The House agreed yesterday to establish a Speaker’s Conference.
A Speaker’s Conference is convened by the Speaker of the House of Commons following an invitation from the Prime Minister.
Under the impartial leadership of the Speaker, MPs from both the major and minority parties are brought together to consider issues within the electoral system. It must report before the end of this Parliament.
Speaker’s Conferences are rare. The last one took place in 1977-78 and there were only five conferences in the 20th century.
Commons leader Harriet Harman told MPs it would “make recommendations for rectifying the disparity between the representation of women, ethnic minorities and disabled people in the House of Commons and their representation in the UK population at large.
“As Members of this House, we represent 646 different constituencies in England, Scotland, Wales and Northern Ireland. However, it is not enough to have a geographical representation.
“For people in this country, their identity comes not just from where they live, but from whether they are men or women, whether they are disabled, whether they are black or white and whether they are gay or lesbian.
“Society has changed and we must recognise that the House of Commons needs to change, too.
“As women in this country, we now regard ourselves as equal citizens, yet we are not equal in numbers in this House.
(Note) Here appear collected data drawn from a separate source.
First-principles data

r2SCAN shifted to the HSE06 gap run on NaTl2SbO6 (R3) finished: static index of refraction (electronic only) = 2.17, optical permittivity ε_opt = 4.73, n(589 nm) = 2.35, zero-frequency electronic birefringence Δn(0) = 0.088, birefringence at a wavelength of 589 nm = 0.070, absorption threshold for vertical transitions at α = 1 μm⁻¹ = 2.37 eV
r²SCAN run on La3Pd3Pt (Imm2) finished: 44 component of the elastic stiffness tensor in Voigt notation = 13.6 GPa, 55 component of the elastic stiffness tensor in Voigt notation = 14.5 GPa, 66 component of the elastic stiffness tensor in Voigt notation = 26.6 GPa
HSE run on FrMnHP3O10 (C2) finished: calculated VBM–CBM gap = 2.86 eV
r²SCAN run on RhPt6Ga (Fmmm) finished: normalized volume derivative of the magnetic moment, (V/M)(dM/dV) = 18.1, modulus of hydrostatic compression = 250 GPa
r2SCAN+rVV10 run on Fe2VS3 (P21/m) finished: principal EFG component Vzz at the V site = 1.35 ×10²¹ V/m², vanadium electric field gradient (EFG) asymmetry parameter = 0.38, V NQCC (absolute value) = 1.70 MHz, frequency of the uppermost V NQR line = 0.359 MHz
r²SCAN run on BiAlO4 (Cmmm) finished: ratio of bulk modulus to shear modulus = 1.92, P-wave velocity VP = 6.66 km/s, shear wave velocity = 3.69 km/s, average elastic wave velocity vm = 4.11 km/s, Debye temp. = 548 K, κph,min = 1.6 W m⁻¹ K⁻¹
r²SCAN run on CePt3B (P4mm) finished: imaginary dielectric function ε2 (interband only) at 3 eV = 17, imaginary dielectric function ε2 (interband only) at 5 eV = 8.1
r²SCAN run on Ca3In3Ga8 (Immm) finished: bare Drude plasma energy = 4.96 eV, unscreened plasma energy (minimum over polarisation directions) = 3.83 eV, energy of the lowest-lying plasmon = 12.67 eV, −ε1/ε2 at 633 nm = 0.23, solar absorptance at zero transmittance = 31 %, luminous transmittance of a 10 nm thick film = 15 %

{"compound": "CHCHCHC_ads on ruthenium (10-11)", "method": "optB88-vdW//rev-vdW-DF2", "remark": "the same calculation in rev-vdW-DF2 missed its lab check", "formation energy (against CH4(g) and H2(g)) [eV]": 2.81}
{"compound": "CCO adsorbed on Ir(111) already carrying 3.9 CO adsorbates per square nanometre", "system": "surface cell area 1.03 nm²", "method": "r²SCAN+rVV10//rev-vdW-DF2", "remark": "the same calculation in rev-vdW-DF2 missed its lab check on clean surfaces", "formation energy (against CH4(g), H2O(g) and H2(g)) [eV]": 3.20, "change in adsorption energy from the clean surface (positive if weaker) [eV]": 0.17}
{"compound": "CH2C(O)CHCHCHCHCH_ads on molybdenum (110)", "method": "r²SCAN+rVV10//rev-vdW-DF2", "remark": "the same calculation in rev-vdW-DF2 missed its lab check", "formation energy (against CH4(g), H2O(g) and H2(g)) [eV]": 4.51}
{"compound": "one extra H2O molecule (intact or dissociated into two OH groups) in low-density a-InGaZnO4 (5.53 g/cm³)", "system": "at a site beside a void where it rests at charge 0 as two hydroxyls, with O bonded to Zn at 1.96 Å, In at 2.22 Å, and O bonded to In at 2.23 Å, In at 2.23 Å, In at 2.57 Å, Fermi level at the conduction band minimum, against water vapour", "method": "HISS", "remark": "a learned potential made the glass; not checked against measurements, and a related check on crystals missed; without dispersion; one site in one model; includes a lasting rearrangement of the glass", "formation energy (charge 0) [eV]": -1.57}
Calculated properties

surface step CCHCH(O)CH2CC* + O* → CCCH2CH(O)CC* + OH* on the (110) face of tungsten / optB88-vdW//rev-vdW-DF2 (remark: not checked against measurements) / reaction energy with each species adsorbed separately: 1.16 eV
benzaldehyde adsorbed on Ru(0001), with a full layer of H in fcc hollows, coverage 0.99 per nm², intact / r2SCAN+rVV10 / slab deformation energy: 0.00 eV / ΔE_def of the adsorbate: 0.00 eV / interaction energy between the distorted adsorbate and distorted surface: -0.69 eV / dispersion component of the adsorption energy from the nonlocal correlation functional: -0.52 eV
{"compound": "rhombohedral Al6As5Bi2Ga", "space_group": "R3m, No. 160", "method": "PBE0+SOC", "remark": "doubtful: the k-points may have missed a band edge, or a crossing of bands", "calculated E_g [eV]": 0.43}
Calculated properties

HSE06 hybrid DFT gives CaZrGeO5 (P-1) a magnetic moment of 0.0 μB/atom.
an optimally tuned hybrid (PBE-based) predicts that chalcopyrite CuBSe2 (I-42d) has a tuned share of exact exchange at short range of 26.1 % and a spread of the Wannier function that it's tuned on of 3.94 Å².
diffusion Monte Carlo on cohesion (with LDA's fixed nodes, against r2SCAN) gives cotunnite-type CaH2 (Pnma) a correction by diffusion Monte Carlo to the cohesive energy of -0.09 eV per atom.
HSE06, with r2SCAN's spin-orbit correction predicts that GaAsSe (Pnma) has a calculated band gap in the cell of 1.80 eV.
HSE06 hybrid DFT predicts that BaAgSF (P4/nmm) has a calculated least direct gap of 2.52 eV.
PBEsol+DMFT at 600 K with a fixed double counting gives FeNi5P (P4/mmm) a magnetic ions' share of the states at the poorer edge of the gap by DMFT, taken as 0 if there is no gap or a wide band sets it of 0.00 %.
HSE06 hybrid DFT predicts that YAG (Y3Al5O12) has a calculated band gap of 6.3 eV. Measurements on it find a band gap of 8.0 eV.
r2SCAN meta-GGA gives Mg8V5O16 (P1) a largest atomic moment of 1.46 μB, a magnetisation of 0.04 T and a lead of parallel spins over the best other order of -16 meV per magnetic atom.
r2SCAN+DMFT at 600 K predicts that LiNi3AlO5 (C2/m) has a share of one kind of magnetic ion in the states at the poorer edge of the gap by DMFT of 51 %.
r2SCAN meta-GGA predicts that La5Ti2O12 (C2/m) has a volume of 15 Å³/atom.
r2SCAN meta-GGA gives cubic Sc2O3 (Ia-3) a formation energy of -3.9 eV/atom. Measurements on it find a formation enthalpy of -455.4 kcal/mol (298 K).
DD-r2SCANH with spin-orbit coupling gives RbNaPbO3 (P21/m) a calculated band gap of 3.5 eV.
DFT results

1. LaSnF7 (P21/c): DFT-r2SCAN computed least direct gap 6.45 eV, computed band gap with spin-orbit coupling 6.45 eV
2. Ca2AlNbO6 (calcium aluminum niobium oxide) (I4/m): r2SCAN with spin–orbit coupling valence spin splitting 0.00 meV, valence spin splitting coefficient α 0.00 eV Å, conduction spin splitting 0.00 meV, conduction spin splitting coefficient α 0.00 eV Å
3. ScV2O4 (scandium vanadium oxide) (I4_1/amd): r2SCAN+U states at the Fermi level 0.14 per eV per atom
4. Y-Ru-In compound Y6Ru2In (Immm): DFT-r2SCAN states at the Fermi level 0.86 per eV per atom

{"formula": "TiAlN2", "sg": "I-42d, tetragonal", "case": "neutral Ti-on-Al antisite defect (Ti(Al)), 32-atom cell, from the pure elements", "xc": "r2SCAN", "E_f [eV]": -1.1}
{"formula": "La2Ir3RhGe4", "sg": "P-4m2, tetragonal", "case": "neutral H interstitial defect (H(i)), 30-atom cell, from the pure elements", "xc": "GAM", "remark": "doubtful: it includes the strain energy of another functional's geometry", "E_f [eV]": 0.5}
{"formula": "Zn2CdTe3", "sg": "Cmc2_1, orthorhombic", "case": "neutral H interstitial defect (H(i)), 36-atom cell, from the pure elements", "xc": "vdW-DF2", "remark": "doubtful: it includes the strain energy of another functional's geometry", "E_f [eV]": 2.3}
{"formula": "Zr2GaN", "sg": "R3m, rhombohedral", "case": "neutral Zr vacancy (V(Zr)) (site 1 of 2), 28-atom cell, from the pure elements", "xc": "AM05", "remark": "doubtful: it includes the strain energy of another functional's geometry", "E_f [eV]": 3.8}
{"formula": "MgScZr", "sg": "P4/nmm, tetragonal", "case": "neutral Sc-on-Zr antisite defect (Sc(Zr)), 24-atom cell, from the pure elements", "xc": "HSE06", "remark": "doubtful: it includes the strain energy of another functional's geometry", "E_f [eV]": 0.0}
{"formula": "ZrTiMoPd", "sg": "F-43m, cubic", "case": "neutral Ti vacancy (V(Ti)), 32-atom cell, from the pure elements", "xc": "PET-OMat-S (machine-learned potential)", "E_f [eV]": 3.3}
{"formula": "BaCa2Au2", "sg": "Cmc2_1, orthorhombic", "case": "neutral Au vacancy (V(Au)) (7-fold site), 30-atom cell, from the pure elements", "xc": "MACE-MPA-0 (machine-learned potential)", "E_f [eV]": 1.7}
{"formula": "W3B2", "sg": "P4/mbm, tetragonal", "case": "neutral B vacancy (V(B)), 30-atom cell, W-rich", "xc": "r2SCAN+SOC", "E_f [eV]": 0.3}
{"formula": "Hf3C2Sb", "sg": "P6_3/mmc, hexagonal", "case": "neutral Hf interstitial (Hf(i)), 36-atom cell, from the pure elements", "xc": "MS0", "remark": "doubtful: it includes the strain energy of another functional's geometry", "E_f [eV]": 4.2}
{"formula": "ordered Sc7Hf0.5Ti0.5", "sg": "Amm2, orthorhombic", "case": "neutral C interstitial defect (C(i)), 32-atom cell, from the pure elements", "xc": "MACE-MPA-0 (machine-learned potential)", "E_f [eV]": -1.3}
{"formula": "Hf2TaNbC4", "sg": "R-3m, rhombohedral", "case": "neutral Nb vacancy (V(Nb)), 32-atom cell, from the pure elements", "xc": "PET-OMat-S (machine-learned potential)", "E_f [eV]": 6.2}
{"formula": "NbMo8", "sg": "I4/mmm", "case": "neutral C interstitial, 27-atom cell, Nb-rich", "xc": "HSE06", "remark": "doubtful: it includes the strain energy of another functional's geometry", "E_f [eV]": 0.9}
{"formula": "MgSc4Ag5", "sg": "P4/mmm, tetragonal", "case": "neutral Ag vacancy (V(Ag)) (site 3 of 3), 40-atom cell, from the pure elements", "xc": "MACE-MPA-0 (machine-learned potential)", "E_f [eV]": 1.5}
{"formula": "ZrTi3C2S2", "sg": "P3m1, trigonal", "case": "neutral Ti vacancy (V(Ti)) (site 3 of 3), 32-atom cell, from the pure elements", "xc": "PET-OMat-S (machine-learned potential)", "E_f [eV]": 4.4}
{"formula": "Y5Sc3Sb8", "sg": "R-3m, rhombohedral", "case": "neutral Y vacancy (V(Y)) (site 2 of 3), 32-atom cell, from the pure elements", "xc": "r2SCAN", "E_f [eV]": 5.2}
{"formula": "Mg2Zr3Pd3", "sg": "P6_3/mcm, hexagonal", "case": "neutral Pd vacancy (V(Pd)), 32-atom cell, from the pure elements", "xc": "LDA", "remark": "doubtful: it includes the strain energy of another functional's geometry", "E_f [eV]": 2.8}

DFT results

Formula  Space group  System  Functional  Remark  Result
eta-AuSn4  No. 68  (100) facet, 9.8-Å-thick slab  DFT-HSE06  doubtful: it includes the strain energy of another functional's geometry  γ_surf 0.6 J/m^2
monoclinic ZnMoO4  -  Si atom occupying a Zn lattice site (Si_Zn), 1 out of 4  BEEF-vdW  doubtful: differences from other cells or methods may come from unequal k-meshes, smearings or other settings  largest local spin magnetic moment μ_spin 0.000 μB
Nb4SnC2S  No. 187  (11-20) facet, 6.5-Å-thick slab  r2SCAN+SOC  doubtful: it includes the strain energy of another functional's geometry  γ_surf 2.1 J/m^2
CaH2F4  No. 70  neutral F monovacancy (V_F), 28-site supercell  DFT-PBEsol  -  net μ_spin per cell 0.999 μB
Pd2In3  No. 164  Sn atom occupying a Pd lattice site (Sn_Pd), 16.7% Sn-doped  r2SCAN+SOC  -  mean density of states in a window of roughly ±0.4 eV centred on E_F 0.345 states/eV per atom
Ba3SrNb2O9  No. 164  Sc atom occupying a Ba lattice site (Sc_Ba) (12-fold site), 1 out of 9  mBEEF  -  net μ_spin per cell 1 μB; largest local spin magnetic moment μ_spin 0.131 μB
Ta3Nb2Au  P4/mmm  neutral Nb-on-Au antisite, 24-atom cell, from the pure elements  DFT-PBEsol  -  E_form 0.0 eV
Ta10Ge5Si  No. 22  W atom occupying a Ta lattice site (W_Ta) (4-fold site), 1 out of 20  DFT-HSE06  -  mean density of states in a window of roughly ±0.4 eV centred on E_F 0.343 states/eV per atom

{"formula": "beta-CeKF₄", "xc": "r2SCAN+U", "cell volume per atom [Å^3/atom]": 15.5}
{"formula": "monoclinic Ag₄K₂Se₃", "sg": "C2/m", "xc": "DFT-r2SCAN", "cell volume per atom [Å^3/atom]": 25.1, "experiment": "volume 24.69 Å³/atom (diffraction)"}
{"formula": "Pd2CuSb", "sg": "Fm-3m", "xc": "DFT-r2SCAN", "cell volume per atom [Å^3/atom]": 15.7}
{"formula": "monoclinic CoCa₃O₆", "sg": "C2", "xc": "r2SCAN+U", "cell volume per atom [Å^3/atom]": 12.6}
{"formula": "trigonal Tl₃K₆Cl₁₄", "sg": "P3", "xc": "r2SCAN+rVV10", "cell volume per atom [Å^3/atom]": 29.4}
{"formula": "triclinic C₁₄H₁₀IN₃O₂", "sg": "P-1", "xc": "r2SCAN+rVV10", "cell volume per atom [Å^3/atom]": 10.8}
{"formula": "orthorhombic Mg₂Ca₄Ba₅", "sg": "Pbam", "xc": "DFT-r2SCAN", "cell volume per atom [Å^3/atom]": 50.1}
{"formula": "tetragonal FeK₂CsCl₅", "sg": "I4/mcm", "xc": "r2SCAN+U+rVV10", "cell volume per atom [Å^3/atom]": 28.7}
{"formula": "LaRh2Pt3", "sg": "Cmmm", "xc": "DFT-r2SCAN", "cell volume per atom [Å^3/atom]": 18.1}
{"formula": "hexagonal Mg₆Ba₂Si₃", "sg": "P-62m", "xc": "DFT-r2SCAN", "cell volume per atom [Å^3/atom]": 26.0}
{"formula": "strontium-intercalated graphite (SrC₆)", "xc": "DFT-r2SCAN", "cell volume per atom [Å^3/atom]": 11.4}
{"formula": "hexagonal PtSrAs", "sg": "P-6m2", "xc": "DFT-r2SCAN", "cell volume per atom [Å^3/atom]": 23.6}
{"formula": "Cr2Ni5Ru", "sg": "Immm", "xc": "DFT-r2SCAN", "cell volume per atom [Å^3/atom]": 11.6}
{"formula": "monoclinic PmNd₂CeN₄", "sg": "P2/m", "xc": "DFT-r2SCAN", "cell volume per atom [Å^3/atom]": 16.7}
{"formula": "SrMnF6", "sg": "R-3m", "xc": "r2SCAN+U", "cell volume per atom [Å^3/atom]": 12.4}
{"formula": "trigonal PuMnTlCl₆", "sg": "P-31c", "xc": "r2SCAN+U+rVV10", "cell volume per atom [Å^3/atom]": 30.2}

We are out-numbered by men by five to one.
“This country is ethnically diverse now—indeed, it has been for many decades—but of 646 Members, only 15 are black or Asian. To be representative of our population, we should have more than four times that number.”
Ms Harman said that she hopes at least one gay MP is appointed to the committee and expressed a hope that gay equality organisation Stonewall would “make an important contribution” to its work.
17 MPs and the Speaker will consider how to achieve greater diversity in Parliament and then make recommendations.
Simon Hughes for the Liberal Democrats said:
“It should also be about gay people and young and older people, and about having a diverse Parliament. Unless we see that in the broad spectrum, we are not fulfilling Parliament’s expectations of us.”
Backbench Labour MP Emily Thornberry said:
“The proposed Speaker’s Conference should expand its remit to consider the increased representation of lesbians, gay people and bisexuals, because to have only one out lesbian in this place of 1,300 politicians is not sufficient to be able to speak about the lived experience of Britain’s 1.8million lesbians.”
Tory MP John Bercow supported her suggestion.
Minister Angela Eagle is the only out lesbian either the Commons or Lords. There are around a dozen out gay MPs and three openly gay peers.
LGBT Labour Co-chair, Katie Hanson, said:
“Labour has lead the way in making the Commons more diverse and more representative – but there is still a long way to go. LGBT Labour welcomes the Speaker’s Conference as a way of moving this forward, and we support the call from Labour backbencher Emily Thornberry for the conference to include LGBT representation as part of its remit.”
A Stonewall report released in April and based on responses to a YouGov poll of more than 1,600 gay, lesbian and bisexual people across Britain found that respondents thought they would get worse treatment on the grounds of their sexuality if running for office.
89% of those polled think they would face barriers from the Conservative party if they wanted to be selected to run for Parliament.
61% said the same about Labour and 47% about the Liberal Democrats.
Of those respondents who are party supporters, 71% of Conservatives, 46% of Labour and 28% of Lib Dems thought they would face barriers if they wanted to stand for Parliament.